Tell GR | Could a Google console compete with Sony, Microsoft, and Nintendo?

It’s rumored that a Google gaming console will be announced at GDC 2019. A patent for a controller has already surfaced this week, and the tech giant has announced plans for a major keynote in which it will likely make a big announcement. Google entering the console market has been the subject of speculation for a while now, but this month we could finally see what the company has up its sleeve.

So what does that mean for the gaming industry? Sony, Microsoft, and Nintendo have remained the three big players in the market for a while now, so Google stepping up to the plate would certainly be an interesting development. The GameRevolution team have outlined their thoughts below; as always you can share own opinions in the comments section, and we’ll feature our favorite in tomorrow’s Tell GR.

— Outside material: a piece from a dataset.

crystal; space group; method; shear modulus G [GPa]
Tl4In3AlS8; Cc, No. 9; ML-r²SCAN+rVV10; 10.7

Paul Tamburro, executive editor: “I don’t think Google is going to compete for the same space as Sony, Microsoft, or Nintendo. Setting up a brand new platform would be a huge risk that, in an age when mobile gaming is raking in money by the boatload, Google doesn’t really need to take. Google would effectively need to lure major exclusive studios to make its own console work, most of which are already tied up with the “big three,” or it would need a stellar gimmick to be seen as an attractive alternative. If it implemented its Project Stream technology, it’d still be competing with Microsoft and its game streaming plans for the next Xbox, so it trying to become a major home console player would be an unnecessary gamble.”

Mack Ashworth, lead editor: “I think Google’s angle would have to be as a streaming system. Utilize Android to make its own “console,” like what Nvidia has done with the Shield TV. If they market it with the “Pixel” name, I think it would do really well. As for competing with actual consoles/PCs, I imagine they have the budget to eventually make a splash, but I doubt they’d want to take that chance.”

Michael Leri, features editor: “It would be easy to say Google couldn’t but it would also be easy in 2000 to say Microsoft couldn’t make a console that would go on to beef it in two of the last three generations. I’m being slightly cheeky but the Xbox has been incredibly successful and was the underdog at the turn of the century. Google is that underdog and has the money to possibly push forward. With Google’s streaming approach, it could be a huge leap into playing games in a new way or a spirited, if failed, step necessary to get there.”

Bradley Russell, news editor: “Of course, a Google console could compete, although four main consoles facing off is overkill and, to my knowledge, has never been a success. So, would there be much point? SEGA, for example, took a big hit in the 1990s just going up against Nintendo and Sony in a crowded market, and I feel like things are too entrenched and set in their ways now for Google to really make a dent. It’d need a killer app, a Half-Life 3 or some such, to make an impact and, right now, I don’t think it’d offer much outside of what we’re already getting.”

Yesterday’s best comment

Question: What controversial game didn’t deserve its backlash? 

boba1701: Hands down the answer is Mass Effect 3. If people just complained about the ending, it wouldn’t have been so bad, but it brought a spotlight on the worst behavior you could find in entitled gamers. Non-stop complaining, trying to force Bioware to change the ending (and succeeding!), the freakin lawsuits. The worst part is that it’s actually a really good game, best in the series in my opinion. I guarantee any new gamers playing the series today would not understand at all why the backlash was so huge.”